Using the entries that follow, write out the line containing "Te 3.096 12.239 -0.768", the line containing "Mg 13.468 12.201 0.067", and every line between them, exactly and nothing else.

━━━━━━━━━━━━━━━━

Relaxed point defects in AlSbMgTe (Pca21)

Each is one defect in a periodic cell, named by the atoms that it adds and removes. Nearby atoms may have rearranged, and its site needn't be the most stable one. Unless it was free, the lattice is the bulk crystal's, which may come from another functional.

Zn in place of one Al atom (Al31Mg32Sb32Te32Zn, charge -1), relaxed in r2SCAN+rVV10:
128
Lattice="0 8.9498 -14.5038 0 8.9498 14.5038 15.3947 8.9498 0" pbc="T T T"
Sb 1.979 10.025 -11.84
Sb 13.49 16.819 -11.845
Te 9.485 14.63 -11.653
Te 5.634 12.218 -11.647
Al 0.585 7.999 -10.903
Zn 4.411 9.904 -10.881
Mg 8.264 12.229 -10.836
Mg 12.148 14.622 -10.821
Sb 0.538 7.893 -8.219
Sb 4.384 10.028 -8.247
Sb 8.233 16.833 -8.213
Sb 12.081 18.971 -8.214
Te 0.756 12.241 -8.031
Te 8.453 12.245 -8.033
Te 4.614 14.612 -8.032
Te 12.304 14.611 -8.031
Al 5.728 8.001 -7.26
Al 1.941 9.942 -7.262
Al 13.461 16.913 -7.264
Al 9.599 18.893 -7.257
Mg 1.949 5.712 -7.207
Mg 5.774 12.175 -7.202
Mg 9.639 14.642 -7.203
Mg 13.499 21.154 -7.203
Sb 5.753 7.87 -4.595
Sb 1.891 10.022 -4.597
Sb 9.59 10.023 -4.608
Sb 5.748 16.83 -4.597
Sb 13.446 16.831 -4.6
Sb 9.594 18.975 -4.597
Te 2.075 5.684 -4.408
Te 5.922 12.223 -4.403
Te 13.616 12.222 -4.411
Te 2.073 14.63 -4.409
Te 9.771 14.634 -4.41
Te 13.616 21.168 -4.408
Al 3.277 7.97 -3.628
Al 7.114 9.936 -3.629
Mg 3.249 12.223 -3.567
Mg 10.943 12.224 -3.575
Mg 7.098 14.624 -3.573
Mg 14.799 14.626 -3.572
Al 3.275 16.912 -3.618
Al 10.972 16.916 -3.63
Al 7.119 18.889 -3.622
Al 14.821 18.887 -3.624
Mg 10.945 21.178 -3.569
Mg 14.799 23.574 -3.572
Sb 3.312 7.874 -0.954
Sb 11.006 7.877 -0.966
Sb 7.158 10.022 -0.957
Sb 14.862 10.017 -0.97
Sb 3.322 16.84 -0.954
Sb 11.008 16.832 -0.957
Sb 7.153 18.967 -0.958
Sb 14.855 18.969 -0.95
Te 3.1 3.284 -0.775
Te 6.938 5.656 -0.785
Te 3.089 12.247 -0.774
Te 10.789 12.241 -0.784
Te 6.946 14.601 -0.795
Te 14.642 14.606 -0.78
Te 10.789 21.194 -0.778
Te 14.638 23.564 -0.78
Al 5.799 7.956 0.001
Al 13.488 7.968 -0.002
Al 1.949 9.939 -0.002
Al 9.641 9.938 -0.003
Al 5.805 16.897 0.032
Al 13.491 16.906 -0.001
Al 1.938 18.886 0.033
Al 9.633 18.89 0.004
Mg 1.914 5.681 0.068
Mg 9.595 5.697 0.059
Mg 5.754 12.21 0.066
Mg 13.453 12.196 0.056
Mg 9.598 14.645 0.058
Mg 1.912 14.662 0.065
Mg 5.76 21.154 0.111
Mg 13.45 21.158 0.06
Sb 5.79 7.883 2.661
Sb 1.949 10.024 2.658
Sb 9.64 10.025 2.658
Sb 5.787 16.848 2.662
Sb 13.504 16.825 2.659
Sb 9.653 18.968 2.663
Te 13.322 12.222 2.847
Te 9.493 14.628 2.85
Te 1.784 5.677 2.858
Te 5.619 12.223 2.857
Te 1.775 14.638 2.853
Te 13.333 21.17 2.85
Al 0.587 7.955 3.62
Al 8.269 7.958 3.615
Al 4.425 9.942 3.625
Al 12.121 9.936 3.615
Al 8.244 16.902 3.6
Al 12.124 18.886 3.619
Mg 0.61 3.245 3.668
Mg 4.482 5.636 3.664
Mg 0.611 12.236 3.682
Mg 8.291 12.234 3.682
Mg 12.152 14.622 3.684
Mg 4.464 14.659 3.674
Sb 0.542 7.88 6.293
Sb 4.389 10.024 6.297
Sb 8.22 16.831 6.284
Sb 12.083 18.971 6.293
Te 0.762 12.247 6.475
Te 8.452 12.246 6.475
Te 4.61 14.618 6.475
Te 12.302 14.609 6.474
Al 5.748 7.958 7.247
Al 1.905 9.943 7.248
Al 13.452 16.912 7.241
Al 9.59 18.886 7.231
Mg 1.953 5.688 7.298
Mg 5.785 12.218 7.307
Mg 9.634 14.661 7.3
Mg 13.493 21.156 7.3
Sb 1.902 10.023 9.907
Sb 13.445 16.827 9.901
Te 5.916 12.22 10.099
Te 9.767 14.631 10.094
Mg 7.096 14.623 10.937
Al 10.967 16.916 10.866
Al 14.819 18.887 10.87
Mg 3.248 12.228 10.95

Zn in place of one Al atom (Al31Mg32Sb32Te32Zn, atomic moments summing to 0.5 μB), relaxed in r2SCAN+rVV10:
128
Lattice="0 8.9498 -14.5038 0 8.9498 14.5038 15.3947 8.9498 0" pbc="T T T"
Sb 1.951 9.997 -11.814
Sb 13.497 16.829 -11.838
Te 5.611 12.229 -11.66
Te 9.483 14.637 -11.652
Al 0.595 7.938 -10.863
Zn 4.497 9.919 -10.861
Mg 8.255 12.237 -10.834
Mg 12.147 14.616 -10.809
Sb 0.526 7.874 -8.192
Sb 4.331 10.025 -8.235
Sb 8.235 16.832 -8.21
Sb 12.083 18.973 -8.201
Te 8.427 12.242 -8.034
Te 0.75 12.25 -8.01
Te 4.603 14.621 -8.03
Te 12.298 14.604 -8.021
Al 5.707 7.972 -7.276
Al 9.599 18.891 -7.256
Mg 1.942 5.691 -7.188
Al 1.892 9.944 -7.231
Mg 5.753 12.195 -7.207
Mg 9.63 14.636 -7.2
Al 13.44 16.907 -7.247
Mg 13.484 21.162 -7.189
Sb 5.733 7.887 -4.602
Sb 1.884 10.023 -4.572
Sb 9.592 10.022 -4.6
Sb 5.758 16.83 -4.596
Sb 13.442 16.826 -4.588
Sb 9.602 18.971 -4.597
Te 2.069 5.678 -4.394
Te 5.911 12.213 -4.41
Te 13.619 12.212 -4.394
Te 2.07 14.63 -4.401
Te 9.772 14.629 -4.408
Te 13.611 21.168 -4.398
Al 3.265 7.962 -3.619
Al 7.118 9.939 -3.633
Mg 3.247 12.227 -3.558
Mg 10.944 12.225 -3.565
Mg 7.101 14.615 -3.58
Mg 14.793 14.622 -3.561
Al 3.284 16.906 -3.631
Al 10.968 16.91 -3.625
Al 7.131 18.888 -3.627
Al 14.807 18.886 -3.614
Mg 10.941 21.18 -3.566
Mg 14.796 23.57 -3.564
Sb 11.024 7.881 -0.95
Sb 7.169 10.014 -0.957
Sb 3.341 16.815 -0.96
Sb 11.012 16.827 -0.953
Sb 7.164 18.966 -0.957
Sb 3.32 7.875 -0.946
Sb 14.886 10.012 -0.936
Sb 14.859 18.967 -0.943
Te 3.103 3.283 -0.77
Te 6.946 5.662 -0.792
Te 3.096 12.239 -0.768
Te 10.808 12.237 -0.772
Te 6.959 14.587 -0.797
Te 14.645 14.609 -0.77
Te 10.791 21.194 -0.776
Te 14.648 23.55 -0.773
Al 5.806 7.955 0.002
Al 13.514 7.952 0.005
Al 1.95 9.936 0.002
Al 9.655 9.94 -0.002
Al 5.832 16.886 0.005
Al 13.493 16.906 0.003
Al 1.997 18.87 0.023
Al 9.646 18.889 -0.003
Mg 1.913 5.686 0.067
Mg 9.603 5.697 0.062
Mg 5.761 12.198 0.062
Mg 13.468 12.201 0.067
Mg 1.916 14.646 0.066
Mg 9.611 14.64 0.06
Mg 5.771 21.156 0.087
Mg 13.449 21.152 0.063
Sb 5.763 16.831 2.648
Sb 5.804 7.887 2.662
Sb 1.953 10.02 2.662
Sb 9.66 10.025 2.658
Sb 13.491 16.826 2.664
Sb 9.633 18.979 2.659
Te 1.787 5.689 2.858
Te 5.638 12.211 2.851
Te 13.345 12.221 2.857
Te 1.781 14.608 2.859
Te 9.475 14.633 2.85
Te 13.323 21.165 2.852
Al 0.577 7.963 3.625
Al 8.281 7.965 3.622
Al 4.431 9.939 3.626
Al 12.136 9.946 3.633
Al 8.247 16.915 3.601
Al 12.113 18.887 3.625
Mg 0.629 3.28 3.704
Mg 4.477 5.663 3.676
Mg 0.596 12.215 3.694
Mg 8.304 12.228 3.688
Mg 4.466 14.622 3.676
Mg 12.145 14.621 3.69
Sb 0.525 7.885 6.299
Sb 4.385 10.023 6.299
Sb 8.197 16.835 6.279
Sb 12.059 18.973 6.297
Te 0.749 12.239 6.484
Te 8.456 12.244 6.477
Te 4.599 14.599 6.472
Te 12.291 14.618 6.483
Al 5.753 7.964 7.248
Al 1.903 9.94 7.248
Al 13.439 16.92 7.249
Al 9.57 18.891 7.237
Mg 1.945 5.705 7.311
Mg 5.794 12.205 7.311
Mg 9.622 14.661 7.302
Mg 13.483 21.148 7.314
Sb 1.911 10.019 9.91
Sb 13.45 16.831 9.916
Te 5.922 12.215 10.101
Te 9.766 14.639 10.097
Mg 3.255 12.225 10.946
Mg 7.093 14.627 10.926
Al 10.973 16.916 10.875
Al 14.836 18.887 10.881

Relaxed structures: ZnGeN2

The amount of Bi in ZnGeN2 was varied, by putting it in place of one Zn atom in cells of 36 and 16 atoms. In each cell the atoms and the lattice relaxed.

ZnGeN2 (P3m1), relaxed in r2SCAN (VASP):
{"group": "P3m1", "cell": {"a": 3.175, "c": 5.303}, "sites": [["Ge", "1a", 0, 0, 0.0206], ["N", "1a", 0, 0, 0.3554], ["N", "1b", "1/3", "2/3", 0.8839], ["Zn", "1b", "1/3", "2/3", 0.49]]}

ZnGeN2 (P3m1), relaxed in PBE+D3(BJ) (SIESTA):
{"group": "P3m1", "cell": {"a": 3.205, "c": 5.322}, "sites": [["Ge", "1a", 0, 0, 0.0209], ["N", "1a", 0, 0, 0.3595], ["N", "1b", "1/3", "2/3", 0.8807], ["Zn", "1b", "1/3", "2/3", 0.4889]]}

Bi substituting for Zn in ZnGeN2 (P3m1), 11.1% Bi, relaxed in r2SCAN (VASP):
{"group": "R3m", "cell": {"a": 9.619, "c": 16.314}, "sites": [["Bi", "3a", 0, 0, 0.1648], ["Ge", "9b", 0.2205, 0.441, 0.664], ["Ge", "9b", 0.2211, 0.4421, 0.0156], ["Ge", "9b", 0.222, 0.4439, 0.339], ["N", "3a", 0, 0, 0.3227], ["N", "3a", 0, 0, 0.6291], ["N", "3a", 0, 0, 0.9579], ["N", "9b", 0.2157, 0.4313, 0.7742], ["N", "9b", 0.2191, 0.4381, 0.1257], ["N", "9b", 0.2221, 0.4442, 0.4495], ["N", "18c", 0.0049, 0.3372, 0.9611], ["Zn", "3a", 0, 0, 0.4979], ["Zn", "3a", 0, 0, 0.8253], ["Zn", "18c", 0.005, 0.3373, 0.4969]]}

Bi substituting for Zn in ZnGeN2 (P3m1), 11.1% Bi, relaxed in PBEsol (VASP):
{"group": "R3m", "cell": {"a": 9.608, "c": 16.245}, "sites": [["Bi", "3a", 0, 0, 0.4982], ["Ge", "9b", 0.2203, 0.4406, 0.9972], ["Ge", "9b", 0.2209, 0.4418, 0.3488], ["Ge", "9b", 0.2219, 0.4438, 0.6725], ["N", "3a", 0, 0, 0.2909], ["N", "3a", 0, 0, 0.6545], ["N", "3a", 0, 0, 0.9621], ["N", "9b", 0.2148, 0.4297, 0.1079], ["N", "9b", 0.2194, 0.4388, 0.4594], ["N", "9b", 0.2221, 0.4441, 0.7836], ["N", "18c", 0.005, 0.3374, 0.2939], ["Zn", "3a", 0, 0, 0.1592], ["Zn", "3a", 0, 0, 0.8319], ["Zn", "18c", 0.0045, 0.337, 0.8303]]}

Bi substituting for Zn in ZnGeN2 (P3m1), 11.1% Bi, relaxed in PBE+D3(BJ) (SIESTA):
{"group": "R3m", "cell": {"a": 9.719, "c": 16.348}, "sites": [["Bi", "3a", 0, 0, 0.4983], ["Ge", "9b", 0.22, 0.4401, 0.997], ["Ge", "9b", 0.2207, 0.4413, 0.3493], ["Ge", "9b", 0.2219, 0.4439, 0.6726], ["N", "3a", 0, 0, 0.2902], ["N", "3a", 0, 0, 0.6538], ["N", "3a", 0, 0, 0.9614], ["N", "9b", 0.2134, 0.4268, 0.1083], ["N", "9b", 0.2195, 0.4389, 0.4606], ["N", "9b", 0.2221, 0.111, 0.1177], ["N", "18c", 0.0053, 0.3379, 0.2932], ["Zn", "3a", 0, 0, 0.159], ["Zn", "3a", 0, 0, 0.8316], ["Zn", "18c", 0.0052, 0.337, 0.83]]}

Bi substituting for Zn in ZnGeN2 (P3m1), 25% Bi, relaxed in r2SCAN (VASP):
16
Lattice="-1.7377 -2.7243 -5.6012 1.4904 2.8671 -5.6012 3.2711 -5.6162 0.1461" pbc="T T T"
N 1.464 -4.551 -9.141
Zn 3.04 -5.472 -8.341
Bi 1.215 -2.565 -8.301
N -0.108 0.003 -6.269
N 1.633 -2.806 -5.785
Ge 1.49 1.003 -5.671
Ge 1.586 -4.674 -5.381
Ge -0.056 -1.831 -5.354
Ge 3.227 -1.832 -5.381
N 1.321 1.101 -3.873
N 1.569 -4.655 -3.54
N -0.065 -1.826 -3.521
Zn 1.574 -2.772 -2.83
Zn 3.154 -5.559 -2.74
N 0.067 0.021 -0.668
N 1.686 -2.837 -0.548

Bi substituting for Zn in ZnGeN2 (P3m1), 25% Bi, relaxed in PBEsol (VASP):
16
Lattice="-1.7351 -2.7204 -5.5595 1.4884 2.8629 -5.5595 3.2687 -5.6094 0.1448" pbc="T T T"
N 1.464 -4.55 -9.058
Zn 3.043 -5.463 -8.269
Bi 1.202 -2.555 -8.235
N -0.11 -0.001 -6.241
N 1.64 -2.808 -5.765
Ge 1.484 1.004 -5.639
Ge 1.589 -4.673 -5.339
Ge -0.054 -1.83 -5.323
Ge 3.229 -1.831 -5.339
N 1.293 1.115 -3.845
N 1.572 -4.648 -3.498
N -0.057 -1.828 -3.488
Zn 1.577 -2.772 -2.789
Zn 3.152 -5.558 -2.709
N 0.069 0.024 -0.681
N 1.684 -2.834 -0.555

Bi substituting for Zn in ZnGeN2 (P3m1), 25% Bi, relaxed in PBE+D3(BJ) (SIESTA):
16
Lattice="-1.777 -2.746 -5.5847 1.4896 2.9119 -5.5847 3.3174 -5.6872 0.167" pbc="T T T"
N 1.455 -4.589 -9.066
Zn 3.053 -5.504 -8.289
Bi 1.153 -2.552 -8.253
N -0.122 -0.002 -6.287
N 1.667 -2.849 -5.803
Ge 1.484 1.029 -5.669
Ge 1.606 -4.735 -5.349
Ge -0.056 -1.854 -5.329
Ge 3.27 -1.853 -5.349
N 1.25 1.164 -3.862
N 1.579 -4.706 -3.482
N -0.056 -1.853 -3.468
Zn 1.605 -2.812 -2.785
Zn 3.17 -5.633 -2.704
N 0.084 0.024 -0.702
N 1.716 -2.877 -0.564
Relaxed structures: Fm-3m CaSe(100) on Fm-3m CaS(100)

5 cells of CaSe(100) on 5 of CaS(100), with [03-1] along [01-3]; the film is strained by −4.0% and −4.0% in the plane and +1.3% along its normal. The learned potential PET-MAD placed the film on the substrate, for up to three pairs of terminations. DFT then relaxed up to 6 Å on each side of the interface, with the rest of the substrate held and the rest of the film rigid, and the same atoms of each slab alone.

The interface (70 Ca, 35 S and 35 Se atoms), relaxed in r2SCAN+rVV10:
140
Lattice="4.0193 8.0386 0 -8.0386 4.0193 0 0 0 51.84" pbc="T T F"
S -2.006 2.008 6.699
S -6.026 6.027 6.699
S -2.006 6.027 6.699
S 2.013 6.027 6.699
S -2.006 10.046 6.699
Ca -4.016 4.017 6.781
Ca 0.003 4.017 6.781
Ca -4.016 8.036 6.781
Ca 0.003 8.036 6.781
Ca -4.016 12.055 6.781
Ca -2.007 2.009 9.54
Ca -6.027 6.028 9.54
Ca -2.007 6.028 9.54
Ca 2.012 6.028 9.54
Ca -2.007 10.047 9.54
S 0 -0.001 9.574
S -4.019 4.019 9.574
S 0 4.019 9.574
S -4.019 8.038 9.574
S 0 8.038 9.574
Ca 0 0 12.397
S -2.01 2.01 12.397
Ca -4.019 4.019 12.397
Ca 0 4.019 12.397
S -6.029 6.029 12.397
S -2.01 6.029 12.397
S 2.01 6.029 12.397
Ca -4.019 8.039 12.397
Ca 0 8.039 12.397
S -2.01 10.048 12.397
S 0 0 15.239
Ca -2.01 2.01 15.239
S -4.019 4.019 15.239
S 0 4.019 15.239
Ca -6.029 6.029 15.239
Ca -2.01 6.029 15.239
Ca 2.01 6.029 15.239
S -4.019 8.039 15.239
S 0 8.039 15.239
Ca -2.01 10.048 15.239
Ca 0 0 18.081
S -2.01 2.01 18.081
Ca -4.019 4.019 18.081
Ca 0 4.019 18.081
S -6.029 6.029 18.081
S -2.01 6.029 18.081
S 2.01 6.029 18.081
Ca -4.019 8.039 18.081
Ca 0 8.039 18.081
S -2.01 10.048 18.081
Ca -1.992 2.019 20.93
S -4.039 4.01 20.919
S 0.002 4.019 20.907
Ca -6.037 6.047 20.93
Ca -2.002 6.008 20.93
Ca 1.987 6.021 20.93
S -4.005 8.052 20.915
S -0.008 8.055 20.918
Ca -2.005 10.046 20.923
S -4.011 12.042 20.917
S -1.967 2.006 23.729
Ca -4.057 4.046 23.693
S -2.02 5.984 23.731
S 1.964 6.044 23.742
S -6.018 6.072 23.739
Ca -3.99 8.021 23.668
Ca 3.996 8 23.674
Ca 0.025 8.07 23.689
Ca 0.002 4.013 23.788
S -2.005 10.04 23.893
Se 0.086 3.929 26.995
Ca -1.929 9.959 26.957
Se -5.508 4.71 27.092
Se -2.345 7.166 27.136
Se 0.871 9.523 27.113
Se -4.716 10.38 27.114
Ca -2.704 4.345 27.248
Ca 0.51 6.724 27.242
Ca -5.155 7.521 27.248
Ca -0.331 1.132 27.263
Se -0.317 1.124 30.14
Ca 0.088 3.927 30.126
Se -2.713 4.33 30.138
Ca -5.532 4.699 30.101
Se 0.497 6.726 30.139
Ca -2.325 7.166 30.107
Se -5.152 7.533 30.136
Ca 0.865 9.547 30.104
Se -1.922 9.956 30.114
Ca -4.711 10.354 30.106
Ca -0.315 1.11 33.111
Se 0.087 3.923 33.111
Ca -2.726 4.325 33.111
Se -5.54 4.727 33.111
Ca 0.489 6.737 33.111
Se -2.324 7.139 33.111
Ca -5.138 7.541 33.111
Se 0.891 9.55 33.111
Ca -1.922 9.952 33.111
Se -4.736 10.354 33.111
Se -0.315 1.11 36.109
Ca 0.087 3.923 36.109
Se -2.726 4.325 36.109
Ca -5.54 4.727 36.109
Se 0.489 6.737 36.109
Ca -2.324 7.139 36.109
Se -5.138 7.541 36.109
Ca 0.891 9.55 36.109
Se -1.922 9.952 36.109
Ca -4.736 10.354 36.109
Ca -0.315 1.11 39.108
Se 0.087 3.923 39.108
Ca -2.726 4.325 39.108
Se -5.54 4.727 39.108
Ca 0.489 6.737 39.108
Se -2.324 7.139 39.108
Ca -5.138 7.541 39.108
Se 0.891 9.55 39.108
Ca -1.922 9.952 39.108
Se -4.736 10.354 39.108
Se -0.312 1.111 42.078
Ca 0.092 3.925 42.118
Se -2.723 4.327 42.078
Ca -5.535 4.729 42.118
Se 0.492 6.739 42.078
Ca -2.32 7.14 42.118
Se -5.135 7.542 42.078
Ca 0.895 9.552 42.118
Se -1.919 9.954 42.078
Ca -4.731 10.356 42.118
Ca -0.31 1.112 45.009
Ca -2.721 4.327 45.009
Ca 0.494 6.739 45.009
Ca -5.133 7.543 45.009
Ca -1.917 9.954 45.009
Se 0.093 3.926 45.141
Se -5.534 4.729 45.141
Se -2.318 7.141 45.141
Se 0.897 9.553 45.141
Se -4.73 10.356 45.141

The strained slab of Fm-3m CaSe(100) alone (35 Ca and 35 Se atoms), relaxed in r2SCAN+rVV10:
70
Lattice="4.0193 8.0386 0 -8.0386 4.0193 0 0 0 32" pbc="T T F"
Se 0.091 3.924 6.973
Se -5.536 4.728 6.973
Se -2.321 7.14 6.973
Se 0.895 9.551 6.973
Se -4.732 10.355 6.973
Ca -0.311 1.111 7.102
Ca -2.723 4.326 7.102
Ca 0.493 6.738 7.102
Ca -5.135 7.542 7.102
Ca -1.919 9.953 7.102
Se -0.313 1.11 10.031
Ca 0.089 3.923 9.986
Se -2.725 4.326 10.031
Ca -5.538 4.727 9.986
Se 0.49 6.737 10.031
Ca -2.323 7.138 9.986
Se -5.137 7.541 10.031
Ca 0.893 9.55 9.986
Se -1.921 9.953 10.031
Ca -4.734 10.354 9.986
Ca -0.315 1.11 12.998
Se 0.087 3.923 12.998
Ca -2.726 4.325 12.998
Se -5.54 4.727 12.998
Ca 0.489 6.737 12.998
Se -2.324 7.139 12.998
Ca -5.138 7.541 12.998
Se 0.891 9.55 12.998
Ca -1.922 9.952 12.998
Se -4.736 10.354 12.998
Se -0.315 1.11 15.996
Ca 0.087 3.923 15.996
Se -2.726 4.325 15.996
Ca -5.54 4.727 15.996
Se 0.489 6.737 15.996
Ca -2.324 7.139 15.996
Se -5.138 7.541 15.996
Ca 0.891 9.55 15.996
Se -1.922 9.952 15.996
Ca -4.736 10.354 15.996
Ca -0.315 1.11 18.995
Se 0.087 3.923 18.995
Ca -2.726 4.325 18.995
Se -5.54 4.727 18.995
Ca 0.489 6.737 18.995
Se -2.324 7.139 18.995
Ca -5.138 7.541 18.995
Se 0.891 9.55 18.995
Ca -1.922 9.952 18.995
Se -4.736 10.354 18.995
Se -0.312 1.111 21.964
Ca 0.092 3.925 22.005
Se -2.723 4.327 21.964
Ca -5.535 4.729 22.005
Se 0.492 6.739 21.964
Ca -2.32 7.14 22.005
Se -5.135 7.542 21.964
Ca 0.895 9.552 22.005
Se -1.919 9.954 21.964
Ca -4.731 10.356 22.005
Ca -0.31 1.112 24.896
Ca -2.721 4.327 24.896
Ca 0.494 6.739 24.896
Ca -5.133 7.543 24.896
Ca -1.917 9.954 24.896
Se 0.093 3.926 25.027
Se -5.534 4.729 25.027
Se -2.318 7.141 25.027
Se 0.897 9.553 25.027
Se -4.73 10.356 25.027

━━━━━━━━━━━━━━━━

#### Response:
Te 3.096 12.239 -0.768
Te 10.808 12.237 -0.772
Te 6.959 14.587 -0.797
Te 14.645 14.609 -0.77
Te 10.791 21.194 -0.776
Te 14.648 23.55 -0.773
Al 5.806 7.955 0.002
Al 13.514 7.952 0.005
Al 1.95 9.936 0.002
Al 9.655 9.94 -0.002
Al 5.832 16.886 0.005
Al 13.493 16.906 0.003
Al 1.997 18.87 0.023
Al 9.646 18.889 -0.003
Mg 1.913 5.686 0.067
Mg 9.603 5.697 0.062
Mg 5.761 12.198 0.062
Mg 13.468 12.201 0.067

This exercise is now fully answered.